Reputation: 33
I'm trying to serialize a java string into an array of bytes and then deserialize the array into a string again. It seemed to work OK until I tested of a the unicode character \ude4e
. For some reason, the original string "\ud34e"
is not equal to the deserialized string.
This is the serialization code (where encoding = Charset.forName( "UTF-16BE" )
and str = "\ud34e"
)
ByteArrayOutputStream out = new ByteArrayOutputStream();
Writer temp = new OutputStreamWriter( out, encoding );
temp.write( str );
temp.close();
byte[] bytes = out.toByteArray();
String deserialized = new String( bytes, encoding );
So what am I doing wrong? Thanks!
Upvotes: 3
Views: 1028
Reputation: 45453
Although it's not a valid char, @Ant shows that encoding-decoding returns the original. This is probably because UTF-16 is a very simple&direct encoding, coinciding with Java's 16bit char representation.

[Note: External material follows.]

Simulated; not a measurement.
{"series": "The ions of RhMe₃₋ₙClₙ, in the gas", "what_changes": "the number of Me ligands that Cl replaces, n", "about": "These values are gathered from the members' own records, and the series may have further members that aren't given here. A pair of members is compared in the methods that have both. The methods disagree on it if two put it in opposite orders, each by more than any stated margin, and it's otherwise too close to tell if one is within that margin. Signs are counted likewise. A percentage is null where the mean size is within the margin. Agreement between methods doesn't show that they're right.", "quantities": [{"quantity": "the vertical ionisation energy, in eV", "methods_and_checks": ["Single points in PySCF, in a triple-zeta basis with diffuse functions (quadruple zeta for CCSD(T)), on ωB97X-D3(BJ) structures, with a shared spin–orbit shift and, unless the value is vertical, zero-point energy. A member may never have been made. The check that follows covers only the members that are marked as within it. On 24 measured vertical ionisation energies of transition metals' compounds (d⁰ and d¹⁰ halides and oxides, metallocenes and two carbonyls), ωB97M-V is off by a mean of 0.22 eV (2.3%), which passes the limit of 5% that was set beforehand, as do its trends."], "members": [{"member": "RhMe3", "ωB97M-V": 8.01, "PBE0-D3(BJ)": 7.89, "r²SCAN-D4": 7.84, "B2GP-PLYP-D3(BJ)": 8.03, "CCSD(T)": 8.05}, {"member": "RhMeCl2", "note": "The methods disagree on the spin of RhMeCl2: the singlet is lower in B2GP-PLYP-D3(BJ), by up to 0.07 eV. The relaxed RhMeCl2 is taken as the triplet in every method.", "ωB97M-V": 9.77, "PBE0-D3(BJ)": 9.47, "r²SCAN-D4": 9.25, "B2GP-PLYP-D3(BJ)": 9.47, "CCSD(T)": 9.63}, {"member": "RhCl3", "note": "The methods disagree on the spin of RhCl3: the triplet is lower in PBE0-D3(BJ) and r²SCAN-D4, by up to 0.24 eV. The relaxed RhCl3 is taken as the singlet in every method. The methods disagree on the spin of RhCl3: the quintet is lower in r²SCAN-D4, by up to 0.02 eV. The relaxed RhCl3 is taken as the singlet in every method. Its own record has more doubts.", "ωB97M-V": 10.26, "PBE0-D3(BJ)": 9.96, "r²SCAN-D4": 9.66, "B2GP-PLYP-D3(BJ)": 10.32, "CCSD(T)": 10.03}], "agreement": {"margin": 0.05, "all methods": {"on_each_member's_sign": {"agree": 3, "disagree": 0}, "on_each_pair's_order": {"agree": 3, "disagree": 0}}, "PBE0-D3(BJ) against ωB97M-V": {"on_each_member's_sign": {"agree": 3, "disagree": 0}, "on_each_pair's_order": {"agree": 3, "disagree": 0}, "mean_difference": -0.24, "mean_absolute_difference_as_percent_of_the_mean_size": 2.6, "mean_absolute_difference_in_changes_between_members_as_percent_of_their_mean_size": 8.0}, "r²SCAN-D4 against ωB97M-V": {"on_each_member's_sign": {"agree": 3, "disagree": 0}, "on_each_pair's_order": {"agree": 3, "disagree": 0}, "mean_difference": -0.43, "mean_absolute_difference_as_percent_of_the_mean_size": 4.6, "mean_absolute_difference_in_changes_between_members_as_percent_of_their_mean_size": 19.1}, "B2GP-PLYP-D3(BJ) against ωB97M-V": {"on_each_member's_sign": {"agree": 3, "disagree": 0}, "on_each_pair's_order": {"agree": 3, "disagree": 0}, "mean_difference": -0.0733, "mean_absolute_difference_as_percent_of_the_mean_size": 1.4, "mean_absolute_difference_in_changes_between_members_as_percent_of_their_mean_size": 16.0}, "CCSD(T) against ωB97M-V": {"on_each_member's_sign": {"agree": 3, "disagree": 0}, "on_each_pair's_order": {"agree": 3, "disagree": 0}, "mean_difference": -0.11, "mean_absolute_difference_as_percent_of_the_mean_size": 1.5, "mean_absolute_difference_in_changes_between_members_as_percent_of_their_mean_size": 12.0}}}, {"quantity": "the adiabatic ionisation energy, in eV", "methods_and_checks": ["Single points in PySCF, in a triple-zeta basis with diffuse functions (quadruple zeta for CCSD(T)), on ωB97X-D3(BJ) structures, with a shared spin–orbit shift and, unless the value is vertical, zero-point energy. A member may never have been made. The check that follows covers only the members that are marked as within it. On 23 measured adiabatic ionisation energies of transition metals' compounds (small oxides, carbonyls, Cp compounds and three monofluorides), ωB97M-V is off by a mean of 0.22 eV (2.9%), which passes the limit of 5% that was set beforehand, as do its trends."], "members": [{"member": "RhMe3", "ωB97M-V": 7.9, "PBE0-D3(BJ)": 7.73, "r²SCAN-D4": 7.63, "B2GP-PLYP-D3(BJ)": 7.86, "CCSD(T)": 7.89}, {"member": "RhMeCl2", "note": "The methods disagree on the spin of RhMeCl2: the singlet is lower in B2GP-PLYP-D3(BJ), by up to 0.07 eV. The relaxed RhMeCl2 is taken as the triplet in every method. The methods disagree on the spin of RhMeCl2⁺: the quartet is lower in PBE0-D3(BJ) and r²SCAN-D4, by up to 0.15 eV. The relaxed RhMeCl2⁺ is taken as the doublet in every method.", "ωB97M-V": 9.52, "PBE0-D3(BJ)": 9.4, "r²SCAN-D4": 9.28, "B2GP-PLYP-D3(BJ)": 9.24, "CCSD(T)": 9.45}, {"member": "RhCl3", "note": "The methods disagree on the spin of RhCl3: the triplet is lower in PBE0-D3(BJ) and r²SCAN-D4, by up to 0.24 eV. The relaxed RhCl3 is taken as the singlet in every method. The methods disagree on the spin of RhCl3: the quintet is lower in r²SCAN-D4, by up to 0.02 eV. The relaxed RhCl3 is taken as the singlet in every method. Its own record has more doubts.", "ωB97M-V": 10.31, "PBE0-D3(BJ)": 9.81, "r²SCAN-D4": 9.42, "B2GP-PLYP-D3(BJ)": 9.77, "CCSD(T)": 10.01}], "agreement": {"margin": 0.05, "all methods": {"on_each_member's_sign": {"agree": 3, "disagree": 0}, "on_each_pair's_order": {"agree": 3, "disagree": 0}}, "PBE0-D3(BJ) against ωB97M-V": {"on_each_member's_sign": {"agree": 3, "disagree": 0}, "on_each_pair's_order": {"agree": 3, "disagree": 0}, "mean_difference": -0.263, "mean_absolute_difference_as_percent_of_the_mean_size": 2.8, "mean_absolute_difference_in_changes_between_members_as_percent_of_their_mean_size": 15.8}, "r²SCAN-D4 against ωB97M-V": {"on_each_member's_sign": {"agree": 3, "disagree": 0}, "on_each_pair's_order": {"agree": 3, "disagree": 0}, "mean_difference": -0.467, "mean_absolute_difference_as_percent_of_the_mean_size": 5.0, "mean_absolute_difference_in_changes_between_members_as_percent_of_their_mean_size": 27.0}, "B2GP-PLYP-D3(BJ) against ωB97M-V": {"on_each_member's_sign": {"agree": 3, "disagree": 0}, "on_each_pair's_order": {"agree": 3, "disagree": 0}, "mean_difference": -0.287, "mean_absolute_difference_as_percent_of_the_mean_size": 3.1, "mean_absolute_difference_in_changes_between_members_as_percent_of_their_mean_size": 20.7}, "CCSD(T) against ωB97M-V": {"on_each_member's_sign": {"agree": 3, "disagree": 0}, "on_each_pair's_order": {"agree": 3, "disagree": 0}, "mean_difference": -0.127, "mean_absolute_difference_as_percent_of_the_mean_size": 1.4, "mean_absolute_difference_in_changes_between_members_as_percent_of_their_mean_size": 12.0}}}, {"quantity": "the adiabatic electron affinity, in eV", "methods_and_checks": ["Single points in PySCF, in a triple-zeta basis with diffuse functions (quadruple zeta for CCSD(T)), on ωB97X-D3(BJ) structures, with a shared spin–orbit shift and, unless the value is vertical, zero-point energy. A member may never have been made. On 35 measured adiabatic electron affinities of transition metals' compounds (mostly oxides and carbonyls, with only two halides), ωB97M-V is off by a mean of 0.21 eV (9.9%), which passes the limit of 12% that was set beforehand, as do its trends. That is provisional, since 1 more, among the largest, hadn't ended."], "members": [{"member": "RhMe3", "ωB97M-V": 0.48, "PBE0-D3(BJ)": 0.35, "r²SCAN-D4": 0.33, "B2GP-PLYP-D3(BJ)": 0.22, "CCSD(T)": 0.42}, {"member": "RhMeCl2", "note": "The methods disagree on the spin of RhMeCl2: the singlet is lower in B2GP-PLYP-D3(BJ), by up to 0.07 eV. The relaxed RhMeCl2 is taken as the triplet in every method.", "ωB97M-V": 3.41, "PBE0-D3(BJ)": 3.15, "r²SCAN-D4": 2.99, "B2GP-PLYP-D3(BJ)": 3.38, "CCSD(T)": 3.33}, {"member": "RhCl3", "note": "The methods disagree on the spin of RhCl3: the triplet is lower in PBE0-D3(BJ) and r²SCAN-D4, by up to 0.24 eV. The relaxed RhCl3 is taken as the singlet in every method. The methods disagree on the spin of RhCl3: the quintet is lower in r²SCAN-D4, by up to 0.02 eV. The relaxed RhCl3 is taken as the singlet in every method. Its own record has more doubts.", "ωB97M-V": 4.24, "PBE0-D3(BJ)": 4.12, "r²SCAN-D4": 3.94, "B2GP-PLYP-D3(BJ)": 3.95, "CCSD(T)": 4.14}], "agreement": {"margin": 0.05, "all methods": {"on_each_member's_sign": {"agree": 3, "disagree": 0}, "on_each_pair's_order": {"agree": 3, "disagree": 0}}, "PBE0-D3(BJ) against ωB97M-V": {"on_each_member's_sign": {"agree": 3, "disagree": 0}, "on_each_pair's_order": {"agree": 3, "disagree": 0}, "mean_difference": -0.17, "mean_absolute_difference_as_percent_of_the_mean_size": 6.3, "mean_absolute_difference_in_changes_between_members_as_percent_of_their_mean_size": 3.7}, "r²SCAN-D4 against ωB97M-V": {"on_each_member's_sign": {"agree": 3, "disagree": 0}, "on_each_pair's_order": {"agree": 3, "disagree": 0}, "mean_difference": -0.29, "mean_absolute_difference_as_percent_of_the_mean_size": 10.7, "mean_absolute_difference_in_changes_between_members_as_percent_of_their_mean_size": 7.2}, "B2GP-PLYP-D3(BJ) against ωB97M-V": {"on_each_member's_sign": {"agree": 3, "disagree": 0}, "on_each_pair's_order": {"agree": 3, "disagree": 0}, "mean_difference": -0.193, "mean_absolute_difference_as_percent_of_the_mean_size": 7.1, "mean_absolute_difference_in_changes_between_members_as_percent_of_their_mean_size": 6.9}, "CCSD(T) against ωB97M-V": {"on_each_member's_sign": {"agree": 3, "disagree": 0}, "on_each_pair's_order": {"agree": 3, "disagree": 0}, "mean_difference": -0.08, "mean_absolute_difference_as_percent_of_the_mean_size": 3.0, "mean_absolute_difference_in_changes_between_members_as_percent_of_their_mean_size": 1.1}}}, {"quantity": "the peak of the total cross section for ionisation by electrons, in Å²", "methods_and_checks": ["The binary-encounter-Bethe (BEB) model, on Hartree–Fock orbitals from PySCF, with core potentials beyond Ne. On 1 measured peak cross section of a transition metal's compound, BEB is off by 0.30 Å² (2.0%), but that is too few to judge."], "members": [{"member": "RhMe3", "BEB": 15.5}, {"member": "RhMeCl2", "note": "The methods disagree on the spin of RhMeCl2: the singlet is lower in B2GP-PLYP-D3(BJ), by up to 0.07 eV. The relaxed RhMeCl2 is taken as the triplet in every method.", "BEB": 13.3}, {"member": "RhCl3", "note": "The methods disagree on the spin of RhCl3: the triplet is lower in PBE0-D3(BJ) and r²SCAN-D4, by up to 0.24 eV. The relaxed RhCl3 is taken as the singlet in every method. The methods disagree on the spin of RhCl3: the quintet is lower in r²SCAN-D4, by up to 0.02 eV. The relaxed RhCl3 is taken as the singlet in every method.", "BEB": 13.8}]}, {"quantity": "the mean static electronic polarisability, in Å³", "methods_and_checks": ["ωB97M-V without its VV10 term, in PySCF, with all electrons in x2c-TZVPPall and diffuse functions. The polarisability is the electronic part alone, from the dipole in small static fields. The check that follows covers only the members that are marked as within it. On 16 measured polarisabilities (of hydrides, halides, three metallocenes and OsO4), ωB97M-V is off by a mean of 0.31 Å³ (3.6%), which passes the limit of 6% that was set beforehand, as do its trends."], "members": [{"member": "RhMe3", "ωB97M-V": 12.3}, {"member": "RhMeCl2", "note": "The methods disagree on the spin of RhMeCl2: the singlet is lower in B2GP-PLYP-D3(BJ), by up to 0.07 eV. The relaxed RhMeCl2 is taken as the triplet in every method.", "ωB97M-V": 12.5}, {"member": "RhCl3", "note": "The methods disagree on the spin of RhCl3: the triplet is lower in PBE0-D3(BJ) and r²SCAN-D4, by up to 0.24 eV. The relaxed RhCl3 is taken as the singlet in every method. The methods disagree on the spin of RhCl3: the quintet is lower in r²SCAN-D4, by up to 0.02 eV. The relaxed RhCl3 is taken as the singlet in every method.", "ωB97M-V": 12.4}]}]}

If we experiment with UTF-8 instead, the encoding should throw a fatal error. There is no way for UTF-8 to encode half of a surrogate pair.
Upvotes: 0
Reputation: 206996
When I lookup the code de4e
on the online Unicode charts, it says this code is in the Low Surrogate Charts. It's not a character by itself, but a special code that's used in UTF-16 (according to the documentation there).
Unicode is not as simple as a single character maps to a single code point - there are lots of quirks and things, and different code points and sequences of bytes might refer to the same character.
It's very well possible that a some code points, when serialized and deserialized, result in a different but equivalent code point.
Upvotes: 3
Reputation: 100186
DE4E is 1/2 of a surrogate pair. By itself, it's invalid. It will be converted to ? or discarded by the OutputStreamWriter. If you use use the java.nio classes you can see the errors.
Upvotes: 6
Reputation: 6588
public static void main(String[] args) throws IOException {
Charset encoding = Charset.forName( "UTF-16BE" );
ByteArrayOutputStream out = new ByteArrayOutputStream();
Writer temp = new OutputStreamWriter( out, encoding );
String str = "\ud34e";
temp.write( str );
temp.close();
byte[] bytes = out.toByteArray();
String deserialized = new String( bytes, encoding );
System.out.println("'" + str + "' / '" + deserialized + "' / " + (str.equals(deserialized)));
}
for me, the output is:
'?' / '?' / true
i.e. they ARE equal...
I'm using: java version "1.6.0_24" Java(TM) SE Runtime Environment (build 1.6.0_24-b07) Java HotSpot(TM) 64-Bit Server VM (build 19.1-b02, mixed mode)
Upvotes: 1